Correspondent Sharmeen Obaid-Chinoy is traveling across her fractured homeland to investigate the rising popularity of a new Pakistani branch of the Taliban, now threatening the major cities, blowing up girls’ schools and declaring war on the Pakistani state.
Her journey begins at a rehabilitation center in Peshawar, where she talks with many young victims caught in the crossfire of this war.
“We saw the dead body of a policeman tied to a pole,” an articulate young girl named Qainat tells the reporter quietly. “His head had been chopped off. It was hanging between his legs. There was a note saying that if anyone moved the dead body, they would share its fate.”
Before the Taliban took control of Qainat’s village, the women in her family attended university and worked. But now the Taliban has banned girls from going to school.
Qainat is from Swat, a 100-mile-long valley in the north of Pakistan, three hours drive from Peshawar. Until recently, Swat was known as the Switzerland of the east, and had a thriving tourist industry.
Two years ago, hundreds of Taliban fighters moved into the valley from the adjoining tribal areas, when the Pakistani Army drove them out.
Driving through the streets of Swat filming surreptitiously, Obaid-Chinoy sees Swati women wearing the burqa. This never used to be the case.
The Taliban often use radio broadcasts to drive home their message.
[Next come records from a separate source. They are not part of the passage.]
Relaxed surfaces of Ti3B4 (Immm)

Miller indices refer to the conventional cell with roughly a = 3.0 Å, b = 3.3 Å, c = 13.7 Å. A slab's termination, or an adsorbate's site, needn't be the most stable one. Unless it was free, the lattice is the bulk crystal's, which may come from another functional.

A (031) slab (40 B and 30 Ti atoms), relaxed in r2SCAN:
70
Lattice="3.0332 0 0 1.5166 20.6454 0 0 0 25.3808" pbc="T T F"
B 1.517 12.898 7.544
B 3.033 12.173 7.604
Ti 3.033 9.507 7.653
Ti 1.517 6.983 7.916
Ti 3.033 4.471 8.018
B 1.517 1.011 8.369
B 3.033 1.88 8.399
B 3.033 19.893 8.508
Ti 1.517 16.438 8.707
B 1.517 19.041 8.679
Ti 3.033 13.954 8.96
Ti 1.517 11.361 9.127
B 1.517 8.91 9.288
B 3.033 7.99 9.369
B 3.033 6.212 9.501
B 1.517 5.285 9.559
Ti 1.517 2.813 9.736
Ti 3.033 0.255 9.993
Ti 3.033 18.335 10.152
B 3.033 15.872 10.362
B 1.517 14.953 10.454
B 1.517 13.177 10.617
B 3.033 12.259 10.699
Ti 3.033 9.752 10.876
Ti 1.517 7.225 11.049
Ti 3.033 4.703 11.259
B 1.517 1.274 11.534
B 3.033 2.187 11.454
B 1.517 19.231 11.749
B 3.033 20.143 11.677
Ti 1.517 16.725 11.955
Ti 3.033 14.192 12.152
Ti 1.517 11.654 12.37
B 3.033 8.232 12.625
B 1.517 9.147 12.555
B 1.517 5.559 12.826
B 3.033 6.474 12.756
Ti 1.517 3.051 13.011
Ti 3.033 0.513 13.228
Ti 3.033 18.625 13.426
B 3.033 16.119 13.632
B 1.517 15.208 13.704
B 1.517 13.431 13.847
B 3.033 12.518 13.926
Ti 3.033 10.002 14.122
Ti 1.517 7.48 14.332
Ti 3.033 4.953 14.505
B 3.033 2.447 14.681
B 1.517 1.528 14.764
B 3.033 20.397 14.927
B 1.517 19.479 15.018
Ti 1.517 17.015 15.229
Ti 3.033 14.45 15.388
Ti 1.517 11.892 15.645
B 1.517 9.42 15.821
B 3.033 8.493 15.88
B 3.033 6.715 16.012
B 1.517 5.795 16.093
Ti 1.517 3.344 16.254
Ti 3.033 0.751 16.421
B 3.033 16.31 16.702
Ti 3.033 18.912 16.674
B 1.517 15.458 16.873
B 3.033 12.825 16.982
B 1.517 13.694 17.012
Ti 3.033 10.234 17.363
Ti 1.517 7.722 17.464
Ti 3.033 5.198 17.728
B 1.517 1.807 17.837
B 3.033 2.532 17.777

A (035) slab (44 B and 33 Ti atoms), relaxed in r2SCAN with the first 33 atoms held:
77
Lattice="3.0332 0 0 1.5166 22.1325 0 0 0 26.9717" pbc="T T F"
Ti 3.033 20.967 11.313
Ti 3.033 16.352 11.387
B 1.517 7.094 11.547
Ti 3.033 11.737 11.462
B 1.517 2.617 11.567
B 1.517 0.976 12.217
B 3.033 18.631 12.236
Ti 1.517 13.989 12.322
Ti 1.517 9.374 12.397
Ti 1.517 4.758 12.471
B 3.033 0.116 12.557
B 1.517 17.771 12.577
B 1.517 11.653 13.246
B 1.517 16.13 13.226
Ti 3.033 7.011 13.331
Ti 3.033 2.395 13.406
Ti 1.517 19.912 13.48
B 3.033 10.793 13.586
B 3.033 15.27 13.566
B 3.033 9.152 14.235
Ti 1.517 0.032 14.34
B 3.033 4.675 14.255
Ti 3.033 17.549 14.415
Ti 3.033 12.934 14.49
B 1.517 3.815 14.595
B 1.517 8.292 14.575
B 1.517 2.173 15.244
Ti 1.517 15.186 15.35
B 3.033 19.829 15.264
Ti 1.517 10.571 15.424
Ti 1.517 5.956 15.499
B 3.033 1.313 15.585
B 1.517 18.969 15.604
Ti 1.517 22.119 7.529
B 3.033 2.191 8.343
Ti 3.033 19.793 8.304
B 1.517 1.444 8.497
Ti 3.033 15.147 8.522
B 3.033 21.9 9.201
Ti 1.517 12.826 9.327
B 3.033 17.4 9.269
Ti 1.517 3.541 9.386
Ti 1.517 8.182 9.532
B 1.517 16.599 9.479
B 1.517 21.029 9.526
B 1.517 14.939 10.209
Ti 3.033 5.832 10.342
B 1.517 10.432 10.283
Ti 3.033 1.173 10.42
Ti 1.517 18.715 10.425
B 3.033 9.628 10.494
B 3.033 14.064 10.536
B 3.033 3.473 11.192
B 3.033 7.973 11.222
B 1.517 12.85 16.284
B 1.517 17.321 16.256
Ti 3.033 3.61 16.404
Ti 3.033 8.214 16.4
Ti 1.517 21.11 16.516
B 3.033 11.984 16.615
B 3.033 16.469 16.603
B 3.033 10.338 17.211
B 3.033 5.879 17.316
Ti 1.517 1.248 17.407
B 1.517 9.51 17.422
Ti 3.033 18.781 17.381
Ti 3.033 14.095 17.497
B 1.517 5.023 17.63
B 1.517 3.371 18.21
B 3.033 21.051 18.327
B 3.033 2.552 18.421
Ti 1.517 7.131 18.39
Ti 1.517 16.443 18.417
B 1.517 20.19 18.643
B 1.517 18.533 19.195
Ti 3.033 0.17 19.395
B 3.033 17.757 19.367

A (134) slab (44 B and 33 Ti atoms), relaxed in r2SCAN with the first 33 atoms held:
77
Lattice="7.2122 0 0 -1.1785 9.5925 0 0 0 26.2168" pbc="T T F"
Ti 3.103 2.706 11.032
B 4.41 6.297 11.016
B 3.212 7.588 11.241
Ti 5.839 1.603 11.268
B 0.076 5.211 11.294
Ti 1.363 0.501 11.503
B 6.09 6.503 11.52
Ti 2.465 5.505 12.011
B 3.773 9.095 11.995
B 3.753 0.794 12.221
Ti 5.201 4.402 12.247
B -0.562 8.01 12.273
Ti 0.725 3.3 12.483
B 5.452 9.302 12.499
B 4.313 2.302 12.974
Ti 1.828 8.304 12.99
B 3.115 3.593 13.2
Ti 4.564 7.201 13.226
B -0.021 1.217 13.253
B 5.992 2.508 13.478
Ti 0.088 6.099 13.462
Ti 2.368 1.51 13.97
B 3.675 5.101 13.954
Ti 5.104 0.408 14.206
B 6.553 4.016 14.232
B 2.477 6.392 14.179
Ti -0.55 8.898 14.442
B 5.355 5.307 14.458
Ti 1.73 4.309 14.949
B 3.038 7.9 14.933
Ti 4.466 3.207 15.185
B 5.915 6.815 15.211
B 1.839 9.191 15.159
Ti -1.169 9.537 7.558
Ti 1.525 8.457 7.7
B 5.13 7.489 8.214
B 0.875 6.433 8.448
B 4.008 8.722 8.382
Ti 2.077 1.602 8.544
Ti 6.595 2.702 8.454
B -0.4 7.64 8.516
B 5.639 0.704 8.984
Ti 3.2 6.735 9.08
B 4.522 1.983 9.341
Ti 5.933 5.649 9.376
B 0.171 9.192 9.356
Ti 1.432 4.532 9.542
B 0.153 0.891 9.581
B 5.013 3.508 9.957
Ti 2.545 9.51 10.033
B 3.855 4.806 10.238
B 0.729 2.423 10.284
Ti 5.31 8.407 10.336
B 6.718 3.712 10.509
Ti 0.823 7.304 10.551
Ti -0.015 2.113 15.449
B 4.716 8.107 15.424
Ti 1.09 7.092 15.883
B 3.584 1.095 15.971
Ti 3.814 5.989 16.116
B 6.44 0.016 16.193
B 2.359 2.38 16.209
B 5.278 1.317 16.429
Ti 6.548 4.895 16.428
Ti 1.653 0.29 16.864
B 2.934 3.892 16.908
B 5.775 2.87 17.036
Ti 3.19 8.757 17.104
B 1.758 5.199 17.183
B 4.631 4.139 17.349
Ti 5.917 7.691 17.366
Ti 0.957 3.203 17.802
B 2.303 6.775 17.843
B 5.119 5.714 17.988
B 1.031 7.973 17.972
B 3.999 6.959 18.185
Ti 0.36 6.017 18.698

A (035) slab (44 B and 33 Ti atoms), relaxed in r2SCAN:
77
Lattice="3.0332 0 0 1.5166 22.1325 0 0 0 25.1531" pbc="T T F"
B 1.517 14.969 7.535
Ti 3.033 5.815 7.6
B 1.517 10.345 7.64
Ti 1.517 18.749 7.634
Ti 3.033 1.186 7.694
B 3.033 9.553 7.812
B 3.033 14.314 7.798
B 3.033 3.418 8.424
B 3.033 7.921 8.373
Ti 3.033 11.687 8.476
Ti 3.033 20.952 8.493
Ti 3.033 16.401 8.586
B 1.517 2.632 8.658
B 1.517 7.063 8.689
B 1.517 0.981 9.384
B 3.033 18.64 9.38
Ti 1.517 13.995 9.492
Ti 1.517 4.744 9.593
Ti 1.517 9.327 9.626
B 3.033 0.117 9.71
B 1.517 17.79 9.726
B 1.517 11.64 10.346
B 1.517 16.143 10.396
Ti 3.033 6.993 10.488
Ti 3.033 2.39 10.57
Ti 1.517 19.926 10.626
B 3.033 10.798 10.712
B 3.033 15.288 10.734
B 3.033 4.661 11.406
B 3.033 9.148 11.41
Ti 1.517 0.023 11.506
Ti 3.033 12.933 11.611
Ti 3.033 17.559 11.576
B 1.517 3.806 11.742
B 1.517 8.284 11.744
B 1.517 2.169 12.405
B 3.033 19.827 12.419
Ti 1.517 15.195 12.512
Ti 1.517 5.947 12.642
Ti 1.517 10.571 12.577
B 3.033 1.315 12.734
B 1.517 18.973 12.748
B 1.517 12.858 13.409
B 1.517 17.336 13.411
Ti 3.033 8.21 13.542
Ti 3.033 3.584 13.577
Ti 1.517 21.119 13.647
B 3.033 11.994 13.744
B 3.033 16.481 13.747
B 3.033 5.855 14.419
B 3.033 10.344 14.441
Ti 1.517 1.216 14.527
Ti 3.033 18.752 14.583
Ti 3.033 14.149 14.665
B 1.517 4.999 14.757
B 1.517 9.502 14.807
B 1.517 3.352 15.427
B 3.033 21.025 15.443
Ti 1.517 11.815 15.527
Ti 1.517 16.398 15.56
Ti 1.517 7.147 15.661
B 3.033 2.502 15.773
B 1.517 20.162 15.769
B 1.517 14.079 16.464
B 1.517 18.511 16.495
Ti 3.033 4.742 16.567
Ti 3.033 0.19 16.66
Ti 3.033 9.456 16.677
B 3.033 17.724 16.73
B 3.033 13.221 16.78
B 3.033 11.589 17.341
B 3.033 6.828 17.355
Ti 1.517 2.393 17.519
B 1.517 10.797 17.513
Ti 3.033 19.957 17.459
B 1.517 6.173 17.618
Ti 3.033 15.328 17.553

A (012) slab (28 B and 21 Ti atoms), relaxed in r2SCAN with the first 19 atoms held:
49
Lattice="3.0332 0 0 0 15.1878 0 0 0 25.7707" pbc="T T F"
B 0 3.727 10.987
B 1.517 7.357 11.067
B 1.517 2.892 11.384
Ti 1.517 14.288 11.381
Ti 1.517 9.688 11.762
B 1.517 1.297 12.141
Ti 1.517 5.088 12.144
B 0 0.462 12.537
B 1.517 12.019 12.458
Ti 0 7.392 12.852
B 0 11.184 12.855
Ti 0 2.792 13.233
B 0 9.589 13.612
Ti 0 13.38 13.614
B 0 5.123 13.929
B 1.517 8.753 14.008
Ti 1.517 0.497 14.323
B 1.517 4.288 14.326
Ti 1.517 11.084 14.704
Ti 0 0.013 7.53
B 0 2.262 8.204
B 1.517 1.527 8.408
Ti 1.517 12.926 8.458
Ti 1.517 8.303 8.981
Ti 1.517 3.676 9.16
B 1.517 15.086 9.214
B 1.517 10.598 9.574
B 0 14.24 9.594
B 0 9.812 9.843
Ti 0 6.018 9.949
Ti 0 1.378 10.34
Ti 0 11.988 10.64
B 0 8.212 10.684
B 1.517 2.686 15.086
Ti 1.517 6.485 15.092
B 1.517 13.416 15.411
B 0 1.86 15.49
Ti 0 8.801 15.831
B 0 12.575 15.797
Ti 0 4.215 16.112
B 0 10.971 16.504
Ti 0 14.736 16.539
B 1.517 10.16 16.77
B 0 6.544 16.901
Ti 1.517 1.954 17.299
B 1.517 5.705 17.275
B 1.517 4.089 17.938
Ti 1.517 7.856 17.894
B 0 3.327 18.163

A (013) slab (16 B and 12 Ti atoms), relaxed in r2SCAN:
28
Lattice="3.0332 0 0 1.5166 8.4214 0 0 0 25.0152" pbc="T T F"
Ti 3.033 6.432 7.53
B 1.517 0.288 7.851
B 1.517 8.015 8.098
Ti 3.033 1.902 8.596
B 3.033 4.314 8.87
B 1.517 3.583 9.235
Ti 1.517 5.863 9.682
Ti 3.033 8.247 10.066
B 1.517 2.147 10.343
B 3.033 1.389 10.877
Ti 3.033 3.79 11.202
B 3.033 6.191 11.477
B 1.517 5.435 11.989
Ti 1.517 7.739 12.358
Ti 1.517 1.704 12.658
B 1.517 4.007 13.026
B 3.033 3.252 13.538
Ti 3.033 5.653 13.814
B 3.033 8.053 14.138
B 1.517 7.296 14.672
Ti 3.033 1.196 14.95
Ti 1.517 3.579 15.334
B 1.517 5.86 15.781
B 3.033 5.129 16.145
Ti 3.033 7.54 16.419
B 1.517 1.428 16.917
B 3.033 0.733 17.165
Ti 3.033 3.01 17.486

A (123) slab (64 B and 48 Ti atoms), relaxed in r2SCAN:
112
Lattice="7.2122 0 0 -1.0812 13.7276 0 0 0 25.65" pbc="T T F"
Ti 2.207 5.584 7.546
Ti 1.648 12.515 7.527
Ti 6.14 13.604 7.528
B 5.242 11.524 7.907
B 1.503 3.566 7.994
B 5.77 4.615 7.952
B 0.992 10.437 8.009
B -0.285 11.623 8.234
B 0.25 4.756 8.302
B 4.638 5.814 8.292
B 4.114 12.718 8.254
Ti 3.858 3.761 8.65
Ti 3.306 10.647 8.669
Ti 2.072 1.493 8.776
Ti 6.586 2.662 8.778
Ti 1.534 8.392 8.809
Ti 6.02 9.529 8.791
B 5.654 0.462 9.048
B 5.124 7.297 9.113
B 0.825 6.214 9.172
B 0.294 13.061 9.268
B 4.5 1.703 9.528
B 3.97 8.566 9.524
B -0.396 7.463 9.595
B 0.153 0.585 9.652
Ti 3.204 6.384 9.978
Ti 2.66 13.241 10.002
Ti 5.949 5.263 10.142
Ti 5.415 12.13 10.144
Ti 1.462 4.148 10.198
Ti 0.92 11.009 10.199
B 5.051 3.073 10.516
B 4.511 9.943 10.517
B 0.713 1.967 10.623
B 0.163 8.826 10.619
B 3.858 4.323 10.916
B 3.312 11.187 10.921
B 6.729 3.207 11.049
B 6.188 10.075 11.047
Ti 3.115 2.139 11.348
Ti 5.836 1.029 11.444
Ti 5.297 7.888 11.448
Ti 2.569 9 11.351
Ti 0.818 6.768 11.508
Ti 0.289 13.631 11.548
B 4.409 5.713 11.879
B 3.869 12.577 11.882
B 0.077 4.597 12.008
B -0.463 11.458 12.024
B 3.753 0.09 12.284
B 3.203 6.951 12.283
B 6.09 5.841 12.419
B 5.549 12.705 12.423
Ti 2.46 4.786 12.745
Ti 5.198 3.653 12.824
Ti 4.664 10.528 12.826
Ti 1.919 11.658 12.755
Ti 0.731 2.523 12.895
Ti 0.19 9.395 12.905
B 4.313 1.476 13.227
B 3.772 8.34 13.231
B -0.022 0.364 13.366
B -0.553 7.23 13.367
B 3.113 2.723 13.626
B 2.573 9.584 13.642
B 5.993 1.604 13.768
B 5.453 8.468 13.771
Ti 2.361 0.55 14.102
Ti 1.832 7.413 14.142
Ti 4.565 6.293 14.202
Ti 4.026 13.152 14.206
Ti 0.081 5.181 14.299
Ti -0.465 12.042 14.302
B 3.674 4.106 14.603
B 3.133 10.974 14.601
B 6.551 2.994 14.729
B 6.005 9.858 14.734
B 2.487 5.355 15.031
B 1.937 12.214 15.027
B 5.352 4.238 15.133
B 4.811 11.108 15.134
Ti 4.447 2.051 15.506
Ti 1.73 3.172 15.451
Ti 3.913 8.918 15.508
Ti 1.188 10.033 15.452
Ti -0.01 0.94 15.648
Ti -0.554 7.797 15.672
B 2.497 13.596 15.998
B 5.892 5.615 16.126
B 3.046 6.718 16.055
B 5.362 12.478 16.122
B 2.356 1.12 16.382
B 4.738 6.884 16.537
B 1.825 7.967 16.478
B 4.208 13.719 16.602
Ti 1.116 5.789 16.841
Ti 3.842 4.652 16.859
Ti 3.276 11.519 16.872
Ti 0.578 12.688 16.874
Ti 6.557 3.534 16.981
Ti 6.004 10.42 17
B 2.4 9.425 17.348
B 5.748 1.463 17.396
B 2.935 2.558 17.416
B 5.224 8.367 17.358
B 1.658 3.744 17.641
B 4.621 2.657 17.743
B 4.092 9.566 17.698
B 1.147 10.615 17.656
Ti 3.722 0.577 18.122
Ti 1.002 1.666 18.123
Ti 0.443 8.597 18.104

A (123) slab (32 B and 24 Ti atoms), relaxed in r2SCAN with the first 21 atoms held:
56
Lattice="6.885 0 0 0.5663 7.1899 0 0 0 25.5739" pbc="T T F"
B 2.876 4.177 10.915
B 4.212 6.959 11.036
Ti 4.982 3.263 11.38
Ti 0.204 1.351 11.532
Ti 6.319 5.902 11.456
B 1.54 4.845 11.876
B 2.31 0.437 11.997
B 7.089 3.748 12.284
B 1.54 6.53 12.405
Ti 2.31 2.833 12.749
Ti 3.646 5.473 12.825
Ti 4.416 0.922 12.901
B 5.752 4.416 13.245
B 6.522 0.007 13.366
B 4.416 3.319 13.653
B 5.752 6.1 13.774
Ti 6.522 2.404 14.118
Ti 0.974 5.043 14.194
Ti 1.744 0.493 14.27
B 3.08 3.987 14.614
B 4.416 6.768 14.735
Ti 1.404 2.632 7.525
Ti 0.675 7.187 7.524
B 2.686 6.136 7.9
B 3.442 1.807 7.985
B 2.152 0.631 8.216
B 1.408 5.102 8.246
Ti 3.411 4.132 8.648
Ti 5.54 2.184 8.772
Ti 4.757 6.762 8.792
B 6.862 5.669 9.047
B 0.768 1.316 9.257
B 5.531 4.609 9.525
B 6.313 0.195 9.651
Ti 0.774 3.688 9.995
Ti 2.098 6.35 10.134
Ti 2.87 1.779 10.183
B 4.214 5.27 10.517
B 4.981 0.858 10.622
B 1.743 2.897 15.028
B 3.076 5.671 15.132
Ti 3.864 1.969 15.445
Ti 5.19 4.605 15.51
Ti 5.956 0.06 15.665
B 0.43 3.564 16.047
B 1.743 6.32 16.11
B 5.972 2.449 16.472
B 7.28 5.265 16.527
Ti 1.191 1.565 16.827
Ti 2.558 4.182 16.884
Ti 3.855 6.81 16.978
B 4.56 3.143 17.335
B 5.838 5.874 17.348
B 3.277 1.987 17.639
B 4.554 4.847 17.693
Ti 5.221 1.124 18.092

In one typical address, a preacher proclaims:
“Sharia Law is our right, and we will exercise this right whatever happens. We will make ourselves suicide bombers! I swear to God if our leader orders me, I will sacrifice myself… and blow myself up in the middle of our enemies.“
The Taliban have destroyed more than 200 government schools in Swat since they took control of the region. Walking through the rubble of a school that once taught 400 girls, the reporter comes across two nine-year-old girls who used to study there.